Here we compare the overall accuracy of the initial and post-processed models. Overall, we observe little differences in performance.

mean(test$c_nnet == test$label)
mean(test$c_nnet_mc_ridge == test$label)
mean(test$c_nnet_mc_subpop == test$label)

However, we might be concerned with model performance for smaller subpopulations. In the following, we focus on subgroups defined by 2-way conjunctions of sex, hispanic ethnicity, and race.

test <- test %>%
  group_by(sex, hisp) %>%
  mutate(sex_hisp = cur_group_id()) %>%
  group_by(sex, race) %>%
  mutate(sex_race = cur_group_id()) %>%
  group_by(hisp, race) %>%
  mutate(hisp_race = cur_group_id()) %>%
  ungroup()

grouping_vars <- c("sex", "hisp", "race", "sex_hisp", "sex_race", "hisp_race")

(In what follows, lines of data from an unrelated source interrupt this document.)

compound  space group  case  theory  remark  result
triclinic Pb7Se8Sn  #2  neutral Se vacancy (site 2 of 4), 32 atoms/cell  HSE  -  calculated widest gap near the Fermi level 0.231 eV; calculated gap between filled and empty levels 0.231 eV
inverse Heusler FeGaMn2  #216  (110)-oriented surface, film 4.0 angstroms in thickness  HISS  doubtful  work function 4.4 eV
Cd4SnS5  I4/mmm  -  MACE-MPA-0 (machine-learned potential)  -  energy of formation -0.5 eV per atom
PuRu2  Fd-3m  neutral Ru-on-Pu antisite, 24-atom cell, Ru-rich  DFT-LDA  doubtful: it includes the strain energy of another functional's geometry  defect formation energy 1.9 eV
monoclinic Mo2Se8TaW  #8  neutral interstitial Mo, 24 atoms/cell  HISS  doubtful: the cells may differ in a second way, such as a distortion that only some of them made, so their differences needn't come from the stated change  density of states within about 0.4 eV of the Fermi level 0.091 states/eV per atom
rhombohedral CsOsF6 (cesium hexafluoroosmate(V))  #166  -  mBEEF  -  largest spin moment on one atom 2.269 μB
rhombohedral AlGa3Zn3  #148  neutral He interstitial, 28 atoms/cell  r²SCAN  -  largest shift of a host atom 1.341 Å
tetragonal Br4Cs2I2Ta  #139  -  MACE-MPA-0 (machine-learned potential)  -  energy of formation -1.4 eV per atom
trigonal CaCu2S2  #164  (11-20)-oriented surface, film 15.4 angstroms in thickness  EV93  -  calculated smallest direct gap 1.315 eV
monoclinic La2O9SiTi2  #12  -  r2SCAN+rVV10  doubtful: it includes the strain energy of another functional's geometry  energy of formation -3.6 eV per atom
rhombohedral AlBiMg2O6  #146  neutral Bi vacancy, relative to the pure elements, supercell of 40 atoms  GGA-PBEsol  -  defect formation energy 9.7 eV
cubic AlCr4Te8  #216  (001)-oriented surface, film 5.5 angstroms in thickness  GGA-PBEsol  -  surface energy 0.3 J/m²
tetragonal MgSbZr  #129  (001)-oriented surface, film 14.7 angstroms in thickness  GGA-PBEsol  -  surface energy 0.7 J/m²
Cd2HgSe2Te  P3m1  -  GGA-PBEsol  -  elastic constant C44 12.51 GPa; Poisson's ratio (Hill average) 0.364; longitudinal speed of sound in a polycrystal 3.202 km/s; transverse speed of sound in a polycrystal 1.481 km/s; elastic Debye temperature 159.4 K
triclinic AgIrLa2Zn  #2  -  r²SCAN  -  density of states within about 0.4 eV of the Fermi level 0.653 states/eV per atom
monoclinic Pb6SSe3Te2  #12  -  GGA-PBEsol  doubtful  hole mass (harmonic mean over directions) 0.105 m_e
hexagonal La5Pb3S  #193  substitutional Ga on the Pb site, 1-in-12 replacement  GGA-PBEsol  -  density of states within about 0.4 eV of the Fermi level 0.826 states/eV per atom
tetragonal Ni8Sb  #139  -  MVS  -  density of states within about 0.4 eV of the Fermi level 1.216 states/eV per atom; spin polarisation near the Fermi level -70.86 %; largest spin moment on one atom 0.607 μB
tetragonal Np (neptunium)  #129  (100)-oriented surface, film 11.4 angstroms in thickness  PET-OMat-S (machine-learned potential)  -  surface energy 1.5 J/m²
tetragonal AlBNb4  #124  (101)-oriented surface, film 5.8 angstroms in thickness  HSE  -  work function 3.7 eV
orthorhombic AsBa4H2Sb  #74  -  mBEEF  doubtful: it includes the strain energy of another functional's geometry  energy of formation -1.0 eV per atom
monoclinic In2N8Sc3Y3  #6  -  r²SCAN  -  lattice constant a 6.608 Å; lattice constant b 3.325 Å; lattice constant c 9.974 Å
CrB-type strontium monogermanide  #63  (001)-oriented surface, film 14.5 angstroms in thickness  GGA-PBEsol  -  surface energy 0.6 J/m²
monoclinic Al4GaInSb6  #6  substitutional Tl on the In site, 1-in-4 replacement  r2SCAN+rVV10  -  substitution energy 0.7 eV
Hf4InTe8  R-3m  neutral Hf vacancy (site 2 of 2), 26-atom cell, from the pure elements  optB88-vdW  doubtful  defect formation energy 3.8 eV
monoclinic Hf2N8NbZr5  #10  substitutional Pb on the Hf site, 1-in-4 replacement  r²SCAN  -  lattice constant a 6.533 Å; lattice constant b 4.584 Å; lattice constant c 7.267 Å; mean distance from the doped site to its 6 nearest neighbours 2.481 Å; change in volume per atom 2.965 %
Al3Ir2PdZr3  -  film with its surfaces parallel to the (10-10) planes, around 12 Å in thickness, indices relative to the ordered structure's axes  r²SCAN  -  density of states within about 0.2 eV of the Fermi level 0.627 states/eV per atom
orthorhombic Co2GeNSr  #63  (100)-oriented surface, film 3.9 angstroms in thickness  r²SCAN  -  mean distance to the nearest neighbour 2.004 Å; distance between the film's outermost nuclei 2.551 Å; shortest distance between two atoms 1.666 Å
tetragonal AlCrCu  #129  neutral antisite Al on the Cu sublattice, relative to the pure elements, supercell of 24 atoms  HSE  doubtful: it includes the strain energy of another functional's geometry  defect formation energy 0.4 eV
monoclinic Ag7Cu2  #12  neutral Ag vacancy (site 2 of 4), 36 atoms/cell  GGA-PBEsol  -  density of states within about 0.4 eV of the Fermi level 0.295 states/eV per atom
trigonal Cs2H6MnNa  #164  neutral Mn vacancy, 60 atoms/cell  r2SCAN+rVV10  -  net spin moment of the cell 13 μB; largest spin moment on one atom 2.586 μB
triclinic Ga3In5Sb8  #1  substitutional Si on the Ga site (site 3 of 3), 1-in-6 replacement  HSE  -  calculated gap between filled and empty levels 0.000 eV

eval <- map(grouping_vars, group_by_at, .tbl = test) %>%
  map(summarise,
      'accuracy_nnet' = mean(c_nnet == label),
      'accuracy_nnet_mc_ridge' = mean(c_nnet_mc_ridge == label),
      'accuracy_nnet_mc_subpop' = mean(c_nnet_mc_subpop == label),
      'size' = n()) %>%
  bind_rows()

We evaluate classification accuracy on these subpopulations, and order the results according to the size of the selected subgroups (size). Subgroup accuracy varies between methods, with MCBoost-Ridge (nnet_mc_ridge) and MCBoost-Subpop (nnet_mc_subpop) stabilizing subgroup performance when compared to the initial model, respectively.

eval %>%
  arrange(desc(size)) %>%
  select(size, accuracy_nnet:accuracy_nnet_mc_subpop) %>%
  round(., digits = 3) %>%
  formattable(., lapply(1:nrow(eval), function(row) {
  area(row, col = 2:4) ~ color_tile("transparent", "lightgreen")
    }))

Scenario 2: Improve Subgroup Calibration

In this scenario, we use a random forest with the default settings of the ranger package as the initial predictor.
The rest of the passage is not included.